I’ve had a lot of arguments with wingers over the years, and while I’ll admit some are brownshirts and/or racists, I’ve also spoken to a lot of people who seemed nice and well-meaning and reasonably informed but who I just didn’t agree with. Maybe they’re right about some things, maybe in 200 years everyone will agree that a flat tax was the way to go. Stranger things have happened. I wouldn’t bet my life against it.
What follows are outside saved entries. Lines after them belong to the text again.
Estimated by a model fitted to DFT

[ML-predicted r²SCAN+rVV10] Nb (110) grown on CdAs2O6 (10-10) (remark: this method failed a lab check: work of separation): work of separation per unit area = 4.76 J m⁻²
[ML-predicted r²SCAN+rVV10] Ar (111) grown on LaN (100): work of separation per unit area = 0.12 J m⁻²
[ML-predicted r²SCAN+rVV10] cubic La (111) grown on 6H SiC (10-10) (remark: this method failed a lab check: work of separation): work of separation per unit area = 3.54 J m⁻²
[ML-predicted r²SCAN+rVV10] Pm-3m VIr3(100) on P-43m Cu3TaSe4(110) (remark: this method failed a lab check: work of separation): work of separation per unit area = 2.73 J m⁻²
[ML-predicted r²SCAN+rVV10] hexagonal NbN (10-10) grown on Ag3PS4 (100) (remark: this method failed a lab check: work of separation): work of separation per unit area = 0.79 J m⁻²
[ML-predicted r²SCAN+rVV10] Zr(0001) on Zr-ended Zr2SnC(0001) (211 MAX structure) (remark: this method has passed no lab check, and failed one on pairs that react): interface separation energy = 3.48 J m⁻²
[ML-predicted r²SCAN+rVV10] CaIn2P2 (0001) grown on Li2CN2 (101): work of separation per unit area = 0.55 J m⁻²
[ML-predicted r²SCAN+rVV10] Fm-3m NbN(100) on P4/nmm TmOI(001) (remark: this method failed a lab check: work of separation): work of separation per unit area = 0.61 J m⁻²
[ML-predicted r²SCAN+rVV10] AuSn4 (001) grown on Fe2B (101): work of separation per unit area = 2.41 J m⁻²
[ML-predicted r²SCAN+rVV10] TaTe4 (100) grown on Ta2C (10-10): work of separation per unit area = 2.65 J m⁻²
[ML-predicted r²SCAN+rVV10] P63/mmc AgCoO2(10-10) on P63/mmc AgAlO2(10-10): work of separation per unit area = 2.7 J m⁻²
[ML-predicted r²SCAN+rVV10] TaAs (103) grown on CrB4 (100): work of separation per unit area = 3.33 J m⁻²
[ML-predicted r²SCAN+rVV10] LaCuO2 (11-20) grown on MgB4 (001): work of separation per unit area = 1.25 J m⁻²
[ML-predicted r²SCAN+rVV10] P21/m TiS3(001) on P42/mnm MnO2(110): work of separation per unit area = 0.46 J m⁻²
[ML-predicted r²SCAN+rVV10] Os (10-11) grown on CsICl2 (10-11) (remark: this method failed a lab check: work of separation): work of separation per unit area = 1.8 J m⁻²
[ML-predicted r²SCAN+rVV10] Cmcm CrB(111) on Fm-3m Al(100): work of separation per unit area = 3.07 J m⁻²
[ML-predicted r²SCAN+rVV10] P63/mmc Nb2GaC(0001) on P63/mmc Li3As(0001) (remark: this method failed a lab check: work of separation): work of separation per unit area = 1.54 J m⁻²
[ML-predicted r²SCAN+rVV10] CoSn2 (110) grown on ZrGe2 (021): work of separation per unit area = 1.64 J m⁻²
[ML-predicted r²SCAN+rVV10] HfTe2 (0001) grown on CdO (100) (remark: this method failed a lab check: work of separation): work of separation per unit area = 0.51 J m⁻²
[ML-predicted r²SCAN+rVV10] Ni3Sn4 (001) grown on Pt (111): work of separation per unit area = 3.37 J m⁻²
[ML-predicted r²SCAN+rVV10] I4/mmm MoSi2(101) on P-3m1 SrMg2Bi2(0001) (remark: this method failed a lab check: work of separation): work of separation per unit area = 1.41 J m⁻²
[ML-predicted r²SCAN+rVV10] Ti (0001) grown on HfRu (110): work of separation per unit area = 4.77 J m⁻²
[ML-predicted r²SCAN+rVV10] NbAs2 (20-1) grown on Pt2Si3 (0001): work of separation per unit area = 1.99 J m⁻²
[ML-predicted r²SCAN+rVV10] Cmcm LaRh(001) on Pnma Sb2Se3(100) (remark: this method failed a lab check: work of separation): work of separation per unit area = 1.87 J m⁻²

Aside from underestimating the attachment of Americans to the two major parties, and the structural barriers to successful third parties that exist throughout our political system, the most common problem with third-party fantasies is that they stipulate some sort of common ground for widely disparate people with various grievances against the major parties. Most recently and notoriously, this has led many writers to imagine a third-party coalition focused on a deficit hawkish agenda of tax increases and entitlement “reforms” that is even more unpopular than the existing parties. And for reasons that elude me, a lot of folks impressed with the GOP’s unpopularity don’t seem to notice that about half of rank-and-file Republicans consistently think the party’s not conservative enough, a view that isn’t exactly consistent with some “centrist” third party drawing from both parties.
Indeed, I can’t get through the high-brow stuff about how third parties can’t exist in a “first past the post” system (mostly because the phrase “first past the post” annoys me so much), but I just don’t see how anyone other than Ron Fournier is going to get a real hard-on for eat-your-vegetables proposals. And even if they did — as Kilgore points out — how would you get all these narcissists to agree on exactly what counterintuitive/”tough minded” wanker policies they supported?
The not-so-sad truth is that no one loves a triangutard. That’s part of the reason libertarianism is so unsuccessful. “Freedom fuck yeah” might be a winner but no one outside Brookings and the Atlantic is interested in hearing why Megan McArdle does support national health care even though she wrote a piece called “Why I Am Against National Health Care”.
Not many people want to think that hard, and those that do usually have the sense to think hard about something less inherently nonsensical.
I’m disheartened to read that Ron Brownstein and James Fallows have been on the third-party bandwagon, but all in all the list of idiots here will amuse you.